◆ **ASSIGNMENT**
According to the passage on hydrocarbon reformation, into what are some millions of tons of carbon dioxide currently injected in order to sequester them?

◆ **QUOTED PASSAGE**
--------------------
The resulting carbon monoxide may further react with steam to produce carbon dioxide and hydrogen in the exothermic gas-shift reaction
CO+H2O→CO2+H2

Alternatively, oxygen may be incompletely reacted with methane (or other hydrocarbons) to produce carbon monoxide and hydrogen in the exothermic reaction
2CH4+O2→2CO+4H2

The hydrogen produced in this way may be used for combustion or ammonia production, e.g. for fertilizers.

As can be seen, such hydrocarbon reformation nonetheless produces carbon dioxide as a waste product which must be sequestered to prevent environmental damage. Currently some millions of tons of carbon dioxide are sequestered by being injected into subterranean oil reservoirs.
--------------------
◆ **DATA PROVIDED**
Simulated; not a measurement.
{"formula": "C36H36N2O3Zn", "space_group": "C2", "property": "orbital make-up of the electronic states", "method": {"name": "r²SCAN+rVV10, with Löwdin's projections of the states", "program": "our DFT code", "known_error": "In our tests on 61 crystals, our DFT code and VASP agreed within 0.05 eV on a centre and 1 point on a share nine times in ten, but another choice of orbitals often changes a share by 10 to 60% of itself, and typically moves a centre by 0.1 eV, or by 0.3 for an early metal's d and 0.7 for a metal's p."}, "notes": ["Our DFT code projects the states on free atoms' orbitals, made orthogonal by Löwdin's method, and our own script averages over energy, so counts and shares are approximate.", "A shell's centre is the mean energy of the middle 80% of its filled states, over all its element's atoms, and its marks are the means around their 10% and 90% points. Its count includes its share of the bonds, so a formally empty shell has one too.", "What a shell has below the lowest energy that is counted, as in the 2s bands of N, O and F, is left out, so its count can be short.", "In our tests against measurement (in arXiv:1505.05245 and arXiv:2007.11150), r²SCAN put the d states of Zn and Cd 1.6 to 3.2 eV too high.", "Energies are from the valence-band top, and states are counted down to −12 eV, or −17 for Zn 3d. A shell may have gaps between its marks, so its centre is a mean and needn't be a level. Weight in a distant band can pull a mark far out, and the centre too.", "The shares of the highest filled and the lowest empty state are means over any states that are degenerate with them. Those within 0.3 eV can differ, since a flatter band nearby can outweigh that state.", "The rest of the states lies in shells that aren't named, such as most elements' outer s, or in no orbital, as between the atoms. Most metals' empty p shells aren't projected on, so their neighbours' counts and shares take in part of that weight.", "The remaining notes are on the crystal's structure and ground state.", "In a crystal of molecules, the gap in r²SCAN+rVV10 was typically 35 to 45% narrower than by G₀W₀ in our tests."], "structure": {"cell": {"a": 15.737, "b": 8.503, "c": 11.373, "beta": 105.4}, "sites": [["N", "4c", 0.116, -0.0019, 0.0359], ["H", "4c", 0.0032, 0.3464, 0.6653], ["H", "4c", 0.025, 0.6507, 0.6752], ["H", "4c", 0.017, 0.9343, 0.1977], ["H", "4c", 0.0273, 0.7619, 0.1145], ["H", "4c", 0.054, 0.9135, 0.6154], ["H", "4c", 0.085, 0.7787, 0.27], ["H", "4c", 0.0964, 0.8433, 0.496], ["H", "4c", 0.0985, 0.3026, 0.529], ["H", "4c", 0.1192, 0.6115, 0.6223], ["H", "4c", 0.0989, 0.3998, 0.2352], ["H", "4c", 0.1253, 0.3686, 0.039], ["H", "4c", 0.1359, 0.5211, 0.4426], ["H", "4c", 0.1471, 0.1184, 0.2659], ["H", "4c", 0.1856, 0.8151, 0.1452], ["H", "4c", 0.2157, 0.9616, 0.3392], ["H", "4c", 0.2187, 0.3952, 0.9037], ["H", "4c", 0.2283, 0.1843, 0.4905], ["H", "4c", 0.2476, 0.0806, 0.2297], ["Zn", "2a", 0, 0.0959, 0], ["C", "4c", 0.0459, 0.8241, 0.5446], ["C", "4c", 0.0521, 0.658, 0.5959], ["C", "4c", 0.0596, 0.2688, 0.692], ["C", "4c", 0.0628, 0.8435, 0.1847], ["C", "4c", 0.0739, 0.1932, 0.8081], ["C", "4c", 0.1129, 0.2453, 0.6173], ["C", "4c", 0.1428, 0.9136, 0.1528], ["C", "4c", 0.1486, 0.0908, 0.8485], ["C", "4c", 0.1593, 0.4666, 0.2692], ["C", "4c", 0.1712, 0.0098, 0.9664], ["C", "4c", 0.188, 0.1472, 0.6541], ["C", "4c", 0.1802, 0.5345, 0.3847], ["C", "4c", 0.1891, 0.4252, 0.071], ["C", "4c", 0.1917, 0.0252, 0.2532], ["C", "4c", 0.2061, 0.0734, 0.7707], ["C", "4c", 0.2143, 0.4854, 0.192], ["C", "4c", 0.2446, 0.1256, 0.5785], ["C", "4c", 0.242, 0.4399, 0.9954], ["O", "2b", 0, 0.5602, 0.5], ["O", "4c", 0.0175, 0.2263, 0.8687]], "relaxed_in": "r²SCAN+rVV10", "starting_structure": "a measured one from the Crystallography Open Database"}, "values": {"filled_shells": {"N 2p": {"electrons_per_atom": 3.8, "centre_eV": -4.38, "lower_mark_eV": -9.5, "upper_mark_eV": -0.4}, "H 1s": {"electrons_per_atom": 0.7, "centre_eV": -5.7, "lower_mark_eV": -10.0, "upper_mark_eV": -3.1}, "Zn 3d": {"electrons_per_atom": 9.9, "centre_eV": -5.09, "lower_mark_eV": -6.7, "upper_mark_eV": -3.2}, "C 2p": {"electrons_per_atom": 2.8, "centre_eV": -5.26, "lower_mark_eV": -9.6, "upper_mark_eV": -1.9}, "O 2p": {"electrons_per_atom": 4.7, "centre_eV": -3.97, "lower_mark_eV": -8.2, "upper_mark_eV": -0.9}}, "shares_within_0.3_eV_of_the_valence_band_top_percent": {"C 2p": 56, "N 2p": 24, "O 2p": 13, "Zn 3d": 3, "H 1s": 1, "the rest": 2}, "shares_within_0.3_eV_of_the_conduction_band_bottom_percent": {"C 2p": 79, "N 2p": 12, "O 2p": 6, "H 1s": 1, "the rest": 3}, "shares_of_the_highest_filled_state_percent": {"C 2p": 54, "N 2p": 24, "O 2p": 15, "Zn 3d": 3, "H 1s": 2, "the rest": 2}, "shares_of_the_lowest_empty_state_percent": {"C 2p": 79, "N 2p": 11, "O 2p": 6, "H 1s": 1, "the rest": 3}}, "ground_state": {"method": "r²SCAN+rVV10", "program": "our DFT code", "energy_above_hull_meV_per_atom": 146, "magnetic_order": "none"}, "run_times": {"this_property": ["Our DFT code, r²SCAN+rVV10 single point with density of states (78 atoms, 48 k-points, 320-point k-mesh for the density of states): 7.9 min on 16 vCPUs (Intel Xeon)."]}}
--------------------
◆ **REPLY**
Subterranean oil reservoirs.